A key new result is that the veracity of statements only affects the most knowledgeable evaluators. Presumably, the more knowledgeable evaluators are able to differentiate true and false statements and downward adjust the perceived informant knowledgeability after encountering a particular detail that is false. Less knowledgeable evaluators are less likely to have the required domain knowledge to differentiate true statements from false ones, and are more readily swayed by specific information, regardless of its ground truth. Overall, our results show that relatively low-level linguistic cues are used to evaluate other people’s knowledge when the knowledge is outside the evaluator’s domain of expertise. Only when the evaluator is knowledgeable in a domain can they go beyond these simple strategies to also consider the veracity of the information provided separate from the amount of information.

One limitation of our study is that the base rate of false statements was quite low, which restricted our ability to assess the effectiveness of any “fact checking” strategies used by evaluators. Future work should investigate whether our findings persist when the presence of false statements matches − or exceeds − their true counterparts. This may be done through experimental manipulation or naturalistic means. This approach should further reveal whether the specificity of statements is a useful heuristic in determining others’ knowledge.
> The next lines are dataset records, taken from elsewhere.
Surrogate-model predictions

With ML-r2SCAN+rVV10, we obtain for TiSi2(001) [Cmcm] covered by cubic CoAl(110) a work of separation of 3.3 J/m². Calculations on trigonal Ta2C(0001) covered by CsCl-type PrMg(100) with ML-r2SCAN+rVV10 yield a work of separation of 2.8 J/m². With ML-r2SCAN+rVV10, we obtain for cubic InP(110) covered by cubic VH2(110) (remark: this method failed a lab check: work of separation) a work of separation of 1.6 J/m². With ML-r2SCAN+rVV10, we obtain for cubic NaCl(110) covered by cubic Mo3Ga(110) (remark: this method failed a lab check: work of separation) a work of separation of 1 J/m².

Machine-learning estimates, not calculations

Calculations on As migration by the interstitial mechanism in LiTaO3 [R3c] (rhombohedral, charge -1) with surrogate DFT-r2SCAN yield a migration barrier of 0.7 eV.
Calculations on Ta$_{i}$ diffusion in hexagonal La$_2$O$_3$ (singly positive) with ML-predicted DFT-r2SCAN yield a migration barrier of 1.57 eV.
Calculations on Se$_{i}$ diffusion in rock-salt MgO (doubly positive) with surrogate DFT-r2SCAN yield a migration barrier of 1.21 eV.
With ML-DFT-HSE06, we obtain for the Y$_{Si}$–V$_{Si}$ complex in α-quartz SiO$_2$ [No. 154] a complex binding energy for Y$_{Si}$[0] + V$_{Si}$[0] ⇌ (Y$_{Si}$-V$_{Si}$)[0] (isolated defects minus complex) of 3.55 eV.
With surrogate DFT-HSE06, we obtain for As on N's site next to interstitial H in h-BN [P63/mmc] a complex binding energy for As$_{N}$[0] + H$_{i}$[1−] ⇌ (As$_{N}$-H$_{i}$)[1−] (isolated defects minus complex) of 0.61 eV.
Calculations on the Ge$_{Zn}$–Zr$_{In}$ complex in ZnGaInO$_4$ [No. 10] (ordered arrangement of the alloy atoms) with ML-estimated DFT-HSE06 yield a complex binding energy for Ge$_{Zn}$[2+] + Zr$_{In}$[1+] ⇌ (Ge$_{Zn}$-Zr$_{In}$)[3+] (isolated defects minus complex) of -0.49 eV.
With ML-DFT-HSE06, we obtain for Zr migration by the interstitial mechanism in TiO2 [I41/amd] (anatase, charge +2) a migration barrier of 1.4 eV.
With ML-estimated DFT-HSE06, we obtain for the Ga$_{C}$–F$_{i}$ complex in 4H-SiC [No. 186] (remark: shallow levels aren't counted) a charge-state transition level (1−/2−) referenced to the VBM of 2.01 eV.
Calculations on Bi$_{i}$ diffusion in monoclinic HfO$_2$ (net charge 0) with surrogate DFT-HSE06 yield a migration barrier of 2 eV.
With ML-predicted DFT-HSE06, we obtain for the Li$_{Zr}$–Re$_{Zr}$ complex in m-ZrO$_2$ a complex binding energy for neutral defects (isolated defects minus complex) of 6.3 eV.
Calculations on the Ga$_{W}$–V$_{S}$ complex in 2H-WS$_2$ [No. 194] with ML-DFT-HSE06 yield a complex binding energy for E$_F$ at the CBM (isolated defects minus complex) of 0.04 eV.
Calculations on P$_{i}$ diffusion in wurtzite GaN (net charge +5) with ML-predicted DFT-r2SCAN yield a migration barrier of 2.42 eV.
Calculations on the Be$_{Al}$–Cu$_{i}$ complex in α-Al$_2$O$_3$ [No. 167] with ML-DFT-HSE06 yield a complex binding energy for Be$_{Al}$[1−] + Cu$_{i}$[1+] ⇌ (Be$_{Al}$-Cu$_{i}$)[0] (isolated defects minus complex) of 1.1 eV.
With ML-predicted DFT-HSE06, we obtain for the In$_{Ga}$–Zr$_{Ga}$ complex in zinc-blende GaAs a complex binding energy for In$_{Ga}$[0] + Zr$_{Ga}$[1+] ⇌ (In$_{Ga}$-Zr$_{Ga}$)[1+] (isolated defects minus complex) of 0 eV.
Calculations on Ta$_{i}$ diffusion in bixbyite Sc$_2$O$_3$ (doubly positive) with ML-predicted DFT-r2SCAN yield a migration barrier of 2.32 eV.
With ML-estimated DFT-HSE06, we obtain for the Ba$_{Ga}$–Fe$_{i}$ complex in β-Ga$_2$O$_3$ [No. 12] a complex binding energy for Ba$_{Ga}$[1−] + Fe$_{i}$[2+] ⇌ (Ba$_{Ga}$-Fe$_{i}$)[1+] (isolated defects minus complex) of 1.14 eV.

A natural extension of this work is to examine how domain experts and novices treat misinformation differently. This is an obvious and growing concern not only on social media platforms, such as Twitter (e.g., Kouzy et al. , 2020), but also in textual information provided by generative AI platforms. For example, responses from recently developed generative search engines often appear fluent and informative, but on further investigation are frequently found to contain unsupported statements and inaccurate citations (Liu, Zhang, & Liang, 2023). Heuristics that rely on simple linguistic features, such as fluency and the amount of detail provided, are likely to provide misleading cues about the actual usefulness of the information. As our results suggest that individual differences in evaluator knowledge lead to differential use of true and false statements, it is worth exploring how these individual differences contribute to the perceived usefulness of information in online environments. Another extension is to study effortful deception, such as having high-knowledge informants construct false statements and examining how effective others are at fact-checking them across the knowledge spectrum. Such approaches can help us better understand how false statements are evaluated and are a potentially crucial step in combating misinformation.